Via Mark Pilgrim I stumbled on an article by Scott Loganbill entitled Google’s Open Source Protocol Buffers Offer Scalability, Speed which contains the following excerpt
The best way to explore Protocol Buffers is to compare it to its alternative. What do Protocol Buffers have that XML doesn’t? As the Google Protocol Buffer blog post mentions, XML isn’t scalable:
"As nice as XML is, it isn’t going to be efficient enough for [Google’s] scale. When all of your machines and network links are running at capacity, XML is an extremely expensive proposition. Not to mention, writing code to work with the DOM tree can sometimes become unwieldy."
We’ve never had to deal with XML in a scale where programming for it would become unwieldy, but we’ll take Google’s word for it.
Perhaps the biggest value-add of Protocol Buffers to the development community is as a method of dealing with scalability before it is necessary.
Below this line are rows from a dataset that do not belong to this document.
Si -5.115 4.468 25.445
O -3.477 10.408 25.371
Si -0.374 4.462 25.483
Si -5.042 10.484 25.527
O -1.032 3.124 26.137
O -5.763 5.823 26.086
O -1.008 5.817 26.116
O -1.023 9.07 26.1
O 3.753 5.856 26.157
Mg -0.129 7.453 26.52
Mg -0.075 1.553 26.564
Mg -4.718 7.306 26.573
O -5.605 9.199 26.554
Si -5.956 9.516 28.211
Si -3.307 5.255 28.994
Si 1.557 2.269 29.093
Si 2.208 5.54 29.07
Si 0.848 7.663 29.08
Si -1.913 3.143 29.209
Si -5.33 3.958 29.191
Si -6.732 6 29.22
Si -4.67 7.36 29.244
Si -0.578 1.029 29.329
Si 0.119 4.328 29.254
Si -1.268 6.471 29.289
Si -2.578 8.601 29.257
Si -4.058 10.649 29.282
Ti -3.629 3.507 31.238
Ti -0.23 2.664 31.312
Ti 3.824 5.283 31.342
Ti 0.44 6.065 31.257
Ti -2.971 6.912 31.283
Ti -6.349 7.706 31.293
Ti -2.302 10.305 31.324
Si 1.812 3.945 31.663
Si -1.602 4.79 31.796
Si -4.994 5.61 31.797
Si 2.463 7.358 31.833
Si -0.931 8.183 31.801
Si -4.342 9.044 31.761
Si -8.366 6.491 31.883
Si 0.112 4.359 33.381
Si -3.291 5.213 33.421
Si 0.759 7.768 33.433
Si -2.631 8.61 33.407
Si -6.021 9.463 33.391
Si -0.592 0.982 33.458
Si -6.665 6.054 33.451
Ti 1.444 2.244 34.08
Ti -1.941 3.093 34.08
Ti -5.327 3.942 34.08
Ti 2.121 5.639 34.08
Ti -1.264 6.488 34.08
Ti -4.65 7.336 34.08
Ti -3.972 10.731 34.08
Si -0.247 2.669 36.072
Si -3.632 3.518 36.072
Si 1.782 3.944 36.073
Si -1.603 4.793 36.073
Si 3.815 5.215 36.072
Si -4.989 5.641 36.073
Si 0.43 6.064 36.072
Si -8.374 6.49 36.073
Si -2.955 6.912 36.072
Si 2.459 7.339 36.073
Si -6.34 7.761 36.072
Si -0.926 8.187 36.073
Si -4.312 9.036 36.073
Si -2.278 10.307 36.072
Ti -0.589 0.969 38.031
Ti 0.088 4.364 38.031
Ti -3.297 5.213 38.031
Ti -6.682 6.061 38.031
Ti 0.765 7.759 38.031
Ti -2.62 8.607 38.031
Ti -6.005 9.456 38.031
Si 1.442 2.242 38.765
Si -1.944 3.091 38.765
Si -5.329 3.94 38.765
Si 2.119 5.637 38.765
Si -1.266 6.486 38.765
Si -4.652 7.334 38.765
Si -3.975 10.729 38.765
Si -0.253 2.665 40.513
Si -3.638 3.514 40.513
Si 3.809 5.211 40.513
Si 0.424 6.06 40.513
Si -2.961 6.909 40.513
Si -6.346 7.757 40.513
Si -2.284 10.303 40.513
Ti 1.779 3.939 40.708
Ti -1.606 4.787 40.708
Ti -4.992 5.636 40.708
Ti -8.377 6.485 40.708
Ti 2.456 7.333 40.708
Ti -0.929 8.182 40.708
Ti -4.314 9.031 40.708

The biggest developing drain of any start-up is success. How do you prepare for the onslaught of visitors companies such as Google or Twitter have experienced? Scaling for numbers takes critical development time, usually at a juncture where you should be introducing much-needed features to stay ahead of competition rather than paralyzing feature development to keep your servers running.
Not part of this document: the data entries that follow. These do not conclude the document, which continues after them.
Relaxed structures: amorphous SiO2/HfO2 with an oxide layer of 75% Nb and 25% Ra

Each slab has the added oxide between SiO2 below and HfO2 above. Learned potentials melted, quenched and relaxed it. DFT then relaxed only its middle, for up to 12 steps.

A slab (Hf24Nb6O113Ra2Si24), relaxed in r2SCAN:
169
Lattice="10.5 0 0 0 10.5 0 0 0 30" pbc="T T F"
O 6.418 1.572 5.373
O 6.151 4.342 5.399
O 4.098 6.416 5.374
O 1.29 6.825 5.418
O 8.534 3.008 5.545
O 9.166 7.465 5.518
O 7.341 9.453 5.679
O 0.769 2.7 5.944
Si 6.956 3.012 5.942
O 6.619 6.899 5.95
O 4.811 10.078 5.938
O 10.021 4.987 6.007
Si 5.498 5.743 6.006
Si 6.309 0.128 6.132
Si 10.364 6.546 6.148
Si 2.75 7.057 6.113
Si 7.791 7.989 6.232
O 2.774 8.665 6.344
O 2.642 0.963 6.403
Si 9.867 3.431 6.353
Si 3.431 10.082 6.766
Si 2.055 2.389 6.901
O 3.116 3.634 6.921
O 5.06 5.32 7.512
O 2.64 6.227 7.507
O 6.863 2.955 7.575
O 6.517 0.387 7.717
O 10.346 6.828 7.759
O 8.091 8.083 7.84
O 9.66 3.035 7.928
Si 3.524 4.917 7.865
O 3.594 10.123 8.373
O 1.585 2.335 8.459
Si 6.589 1.735 8.602
Si 9.029 7.041 8.679
O 8.13 5.674 8.853
Si 0.162 2.661 9.139
O 5.134 2.217 9.271
O 3.556 4.391 9.419
O 4.036 7.771 9.673
Si 3.273 9.218 9.745
O 7.57 1.586 9.817
O 9.767 7.945 9.778
O 10.153 1.338 9.916
O 0.351 3.964 10.04
O 1.715 8.83 10.103
Si 4.492 3.343 10.164
O 5.852 5.95 10.32
Si 7.465 5.817 10.435
Si 0.572 7.865 10.749
Si 8.782 1.077 10.758
O 1.005 6.326 10.935
Si 4.768 7.022 10.944
O 3.846 10.081 11.003
O 7.796 4.416 11.141
O 8.525 10.018 11.056
O 7.989 7.151 11.249
Si 0.818 4.769 11.377
O 4.707 3.342 11.699
O 5.516 8.222 11.722
Si 8.673 8.578 11.855
O 8.838 2.12 11.997
O 2.164 4.196 11.982
O 3.785 6.28 11.957
O 10.293 8.372 12.099
Si 8.682 3.713 12.33
Si 4.658 9.491 12.311
O 10.081 4.532 12.406
O 5.823 0.035 12.786
Nb 3.822 4.594 13.035
O 7.963 8.899 13.269
O 3.72 9.036 13.523
O 7.945 3.871 13.72
Si 6.842 9.935 13.916
O 5.441 5.129 13.956
O 3.127 3.836 14.446
O 7.623 0.49 14.816
O 5.984 8.954 14.889
Nb 6.71 4.243 15.129
O 6.01 2.545 15.196
O 3.252 6.644 15.302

Over time, Google has tackled the problem of communication between platforms with Protocol Buffers and data storage with Big Table. Protocol Buffers is the first open release of the technology making Google tick, although you can utilize Big Table with App Engine.
It is unfortunate that it is now commonplace for people to throw around terms like "scaling" and "scalability" in technical discussions without actually explaining what they mean. Having a Web application that scales means that your application can handle becoming popular or being more popular than it is today in a cost effective manner. Depending on your class of Web application, there are different technologies that have been proven to help Web sites handle significantly higher traffic than they normally would. However there is no silver bullet.
The fact that Google uses MapReduce and BigTable to solve problems in a particular problem space does not mean those technologies work well in others. MapReduce isn't terribly useful if you are building an instant messaging service. Similarly, if you are building an email service you want an infrastructure based on message queuing not BigTable. A binary wire format like Protocol Buffers is a smart idea if your applications bottleneck is network bandwidth or CPU used when serializing/deserializing XML. As part of building their search engine Google has to cache a significant chunk of the World Wide Web and then perform data intensive operations on that data. In Google's scenarios, the network bandwidth utilized when transferring the massive amounts of data they process can actually be the bottleneck. Hence inventing a technology like Protocol Buffers became a necessity. However, that isn't Twitter's problem so a technology like Protocol Buffers isn't going to "help them scale". Twitter's problems have been clearly spelled out by the development team and nowhere is network bandwidth called out as a culprit.
Almost every technology that has been loudly proclaimed as unscalable by some pundit on the Web is being used by a massively popular service in some context. Relational databases don't scale? Well, eBay seems to be doing OK. PHP doesn't scale? I believe it scales well enough for Facebook. Microsoft technologies aren't scalable? MySpace begs to differ. And so on…
If someone tells you "technology X doesn't scale" without qualifying that statement, it often means the person either doesn't know what he is talking about or is trying to sell you something. Technologies don't scale, services do. Thinking you can just sprinkle a technology on your service and make it scale is the kind of thinking that led Blaine Cook (former architect at Twitter) to publish a presentation on Scaling Twitter which claimed their scaling problems where solved with their adoption of memcached. That was in 2007. In 2008, let's just say the Fail Whale begs to differ.
If a service doesn't scale it is more likely due to bad design than to technology choice. Remember that.